Age: 26
Job Title:Lead artist, instructor and educator, Nina Haggerty Centre for the Arts
Why She’s a Top 40: For creating award-winning art and teaching her talent to Edmontonians to ensure a legacy of imagination lives on in the community
As a perennially high-achieving student, Stephanie Jonsson had her choice of potential career paths. But right from her toddler days, she has felt a deep-seated need to create art.

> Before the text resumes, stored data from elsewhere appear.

Task: estimate the r²SCAN result for the (001) face of selenium monosulfide (SeS) in No. 123 (13.7 Å film) (remark: doubtful: it includes the strain energy of another functional's geometry).
Answer: surface energy 0.08 J/m2

Task: estimate the GGA-PBE result for the (001) face of GeSnO4 in No. 14 (7.7 Å film).
Answer: surface energy 1.23 J/m2

Q: What does PET-OMat-S (machine-learned potential) give for the (001) face of zeta-diiron nitride (9.5 Å film)?
A: The surface energy is 1.71 J/m2.

Task: estimate the GGA-PBEsol result for the (100) surface of MgGeO3 in C2/m (6.2 Å film).
Answer: surface energy 0.34 J/m2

Task: estimate the r2SCAN result for a Zn atom (bonded to 4 O; to 5 O without the defect; 3.50 Å from the defect) at an O vacancy holding one H (charge -1; as H on metal; the missing O was bonded to 1 In, 2 Ga and 1 Zn; nearest metals Zn at 1.8 Å, Ga at 2.2 Å, Ga at 2.4 Å, In at 2.5 Å and Ga at 2.9 Å) in amorphous InGaZnO4 (a-InGaZnO4) (remark: such values missed their lab check; a learned potential made the glass; it may ionize in a larger cell; metals trap two of the electrons, and in HSE06 such forms are almost never as stable as charge +1; includes a lasting rearrangement of the glass).
Answer: ⁶⁷Zn NMR quadrupolar coupling parameter C_Q 23.0 MHz and EFG asymmetry parameter η 0.34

And since finishing an award- and scholarship-laden BFA here in her hometown, she has assembled an enviable list of exhibitions, grants and positive media attention – most recently for her “suggestive, ambiguous, surreal, underwater-ish” work in ceramics and fibre.

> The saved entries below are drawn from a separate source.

1. La<sub>3</sub>TiAl<sub>2</sub>O<sub>9</sub> (Cmmm, orthorhombic): LDA density of states within about 0.4 eV of the Fermi level 0.307 states/eV per atom, spin polarisation near the Fermi level 19.80 %, largest spin moment on one atom 0.502 μB
2. ordered Cd<sub>0.5</sub>Hg<sub>0.5</sub>BeS<sub>2</sub> (P3m1, trigonal), -1.5% uniaxial strain along [0001]: PBEsol lowest optical phonon at the zone centre (negative if imaginary) 21.49 cm⁻¹
3. MnFe<sub>2</sub> (P-3m1, trigonal), -1.5% biaxial strain in the (0001) plane: PBE volume 11 Å³/atom
4. RbCd<sub>2</sub>AsSe (I-4m2, tetragonal): PET-OMAD-S (machine-learned potential) volume 33 Å³/atom
5. LaYAl<sub>2</sub>O<sub>6</sub> (I-42m, tetragonal), -3% biaxial strain in the (001) plane: PBE calculated band gap 3.4 eV
6. ScBi<sub>2</sub>GaO<sub>6</sub> (R3, rhombohedral): PBE volume 13 Å³/atom
7. GeSi<sub>2</sub> (P-3m1, trigonal), -2.4% biaxial strain in the (0001) plane: Tersoff (force field) volume 20 Å³/atom
8. TiSi<sub>2</sub>O<sub>6</sub> (C222, orthorhombic), at 6 GPa: PBEsol calculated smallest direct gap 4.487 eV
9. CuPt-type In<sub>0.5</sub>Ga<sub>0.5</sub>P: GW (G0W0 from PBE) calculated band gap 1.2 eV [experimental value: band gap 1.8 eV (spontaneously ordered sample, approximate value)]
10. Cr3Si-type Nb<sub>3</sub>Pt, +3% biaxial strain in the (111) plane: LDA density of states within about 0.2 eV of the Fermi level 1.229 states/eV per atom
11. Nb<sub>2</sub>NiSn<sub>2</sub> (Cmce, orthorhombic): PBE volume 20 Å³/atom
12. V<sub>3</sub>B<sub>4</sub> (Immm, orthorhombic), -2% biaxial strain in the (010) plane: r2SCAN density of states within about 0.2 eV of the Fermi level 0.381 states/eV per atom, energy relative to the unstrained cell 15.29 meV/atom, mean in-plane stress, positive in tension -14.74 GPa
13. ZnSiO<sub>3</sub> (zinc metasilicate) (C2/m, monoclinic), -1.5% uniaxial strain along [010]: rigid-ion Morse (force field) (remark: doubtful: it relaxed to a cell whose proportions differ from the given one's by over 8%) energy relative to the unstrained cell 1.412 meV/atom, uniaxial stress, positive in tension -2.882 GPa
14. tausonite (strontium titanate), +0.75% uniaxial strain along [111]: PBE energy relative to the unstrained cell 0.532 meV/atom, uniaxial stress, positive in tension 2.013 GPa
15. CdSc<sub>2</sub>O<sub>4</sub> (Fd-3m, cubic), on the lattice of CdGa2O4: PBEsol mean distance to the nearest neighbour 2.049 Å, mean distance from the Sc site to its 6 nearest neighbours 2.043 Å
16. Mg2TlGa (F-43m): PBE formation energy 0.1 eV/atom
17. ordered Ge<sub>0.5</sub>Si<sub>0.5</sub>O<sub>2</sub> (F-43m, cubic): PBEsol lattice constant a 7.688 Å, density 2.407 g/cm³, mean distance to the nearest neighbour 1.628 Å
18. cubic magnesium germanide: r2SCAN volume 21 Å³/atom
19. ordered In<sub>0.5</sub>Ga<sub>0.5</sub>P<sub>0.75</sub>Sb<sub>0.25</sub> (Amm2, orthorhombic), -0.8% uniaxial strain along [100]: PBE longest distance from P to its first shell of neighbours 2.594 Å, mean transverse strain 0.193 %
20. Cs<sub>3</sub>FBr<sub>2</sub> (P-6m2, hexagonal): LDA elastic constant C11 21.41 GPa, elastic constant C12 15.55 GPa, elastic constant C13 16.93 GPa, elastic constant C33 56.48 GPa, elastic constant C44 -45.97 GPa
21. ordered Ga<sub>0.5</sub>Al<sub>0.5</sub>As<sub>0.5</sub>Sb<sub>0.5</sub> (R3m, rhombohedral): PBE lowest optical phonon at the zone centre (negative if imaginary) 55.96 cm⁻¹
22. TaC (P63/mmc): PBE lowest optical phonon at the zone centre (negative if imaginary) 171.4 cm⁻¹
23. CsAuBr2Cl (Cm), +1% biaxial strain in the (100) plane: PET-OMat-S+D3(BJ) (machine-learned potential) volume 33 Å³/atom
24. BaSr2PAs (P4mm): PBE hole mass (harmonic mean over directions) 3.033 m_e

While others with budding careers might focus solely on their own output, Jonsson reaches out by teaching art to groups of all ages at the Art Gallery of Alberta and to developmentally disabled adults at the Nina Haggerty Centre.
“It doesn’t matter which age or ability or level they’re at, I feel like I’m learning something from them, they’re learning something from me, and that exchange is very valuable,” says Jonsson, who recently completed a two-month creative residency at the Banff Centre. “I don’t really think of myself as a romantic artist who stays in their studio all the time. I like to interact with people, and I think it really feeds into the energy that I have towards my work.”
Choosing an artist’s life can be a ticket to poverty and struggle, and Jonsson acknowledges some ups and downs and uncertainty on the path. “You keep getting rejected for shows and it becomes a little disheartening. Like, right now, I keep getting rejected from graduate school,” she says, with an optimistic laugh.
But her determination is unwavering. She continues to be active in the community and in “applying and applying and applying” for grants, shows and residencies. Unsurprising to anyone but Jonsson, she has garnered several of those opportunities she repeatedly strives for.
Jonsson’s next step is to pursue a master’s degree in ceramics. She’ll have to leave town to do it, as there is no program available in Edmonton. But don’t be surprised if she comes home again. “I’d like to teach at the post-secondary level because it’s something I really get so much out of,” she says. “Right now, I feel there’s a good amount of artists in Edmonton, and that they’re being supported. [But] we could always have more.”